Beetroot Keerai Poriyal

Beetroot Keerai Poriyal is a South Indian side dish prepared with the greens of beetroot - finely chopped and cooked with minimal spices
Prep Time 20 minutes
Cook Time 10 minutes
Total Time 30 minutes
Course Side Dish
Cuisine South Indian
Servings 4 people

Ingredients
  

  • 1 bunch Beetroot Keerai
  • 1 tsp Sesame Oil (any cooking oil will do)
  • ½ tsp Mustard seeds
  • ½ tsp Split Urad Dal
  • 2-3 Dried red chillies
  • ½ tsp Turmeric powder
  • ½ tsp Asafoetida powder
  • 2 tbsp Grated Coconut
  • 1-2 Green Chilli

Instructions
 

  • The first step is to cut the stems away from the leaves. Wash both the stems and leaves thoroughly either under running water or in a bowl until you see no sediment at the bottom of the bowl.
    Allow the greens to dry a little bit; you can even keep it under the fan.
  • Chop the stems into small pieces and transfer them to a plate. Next, chop the leaves into small and equal size pieces.
    You can stack a few leaves, roll the bundle and chop them up to get even sized pieces.
  • Place a large kadai on a low-medium flame. Add 1 tsp of gingelly oil. Once the oil is warm, add the mustard seeds and split urad dal.
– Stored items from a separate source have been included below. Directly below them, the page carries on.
DFT results

HSE06 on r²SCAN geometries predicts that an O atom (bonded to 1 In and 2 Ga; 3.04 Å from the defect) at interstitial H (charge -1; as a hydroxyl; nearest metals Ga at 2.5 Å, Zn at 2.5 Å, In at 2.7 Å, Zn at 3.0 Å and In at 3.1 Å) in underdense amorphous InGaZnO4 of density 5.24 g/cm³ (remark: such values missed their lab check; a learned potential made the glass; it may ionize in a larger cell; metals trap two of the electrons, and in HSE06 such forms are almost never as stable as charge +1; includes a lasting rearrangement of the glass) has a ¹⁷O QCC (C_Q) of 5.66 MHz.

DFT results

Within SevenNet-0 (machine-learned potential), the (010) surface of V9Ir [C2/m] (8.4 Å film) is found to have a specific surface energy of 2.7 J/m^2.
The (11-20) face of IrNiSi4 [R-3m] (thickness t = 5.9 Å) was studied in PBEsol, where its WF equals 4.9 eV.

First-principles data

HfZrSnSe5S, freestanding sheet | optB88-vdW | electron affinity χ 5.5 eV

C54 TiSi2(001) with 7.6 N atoms per nm², deposited at random and annealed, mean of 2 samples, 157 Å² surface cell, with a the shortest axis and c the longest by r²SCAN (remark: the bare face reconstructs in this cell) -> average Si–N bond length between deposited atoms and the substrate 1.73 Å, average Ti–N bond length between deposited atoms and the substrate 2.15 Å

Allow the mustard seeds to pop.
    Add the dried red chillies and toast them in the oil for a bit.
  • Next add in the chopped beetroot greens stems. This will take a slightly longer time to cook as compared the leaves.
  • Add the turmeric powder, asafoetida powder and ¼ tsp salt. Allow the stems to cook for a two minutes. Pick a piece of the stem to check is its cooked enough. It should have only a little crunch.
  • Next add the chopped beetroot greens. Add ¼ tsp salt and mix all the ingredients well. You will see the greens wilt as you cook it down in a low-medium flame.
  • Withing the next minute or two the greens will completely wilt and change to a dark green colour. Turn off the stove.
  • This is an extra step, but i like the taste of coconut and green chillies in keerai curries. I take a tablespoon of grated coconut (or chunks) and add it to a mixer along with a small green chilli. Pulse grind until you have a coarse mixture.
  • Add this coconut garnish to the beetroot greens and mix well.
    Your Beetroot Keerai Poriyal is ready!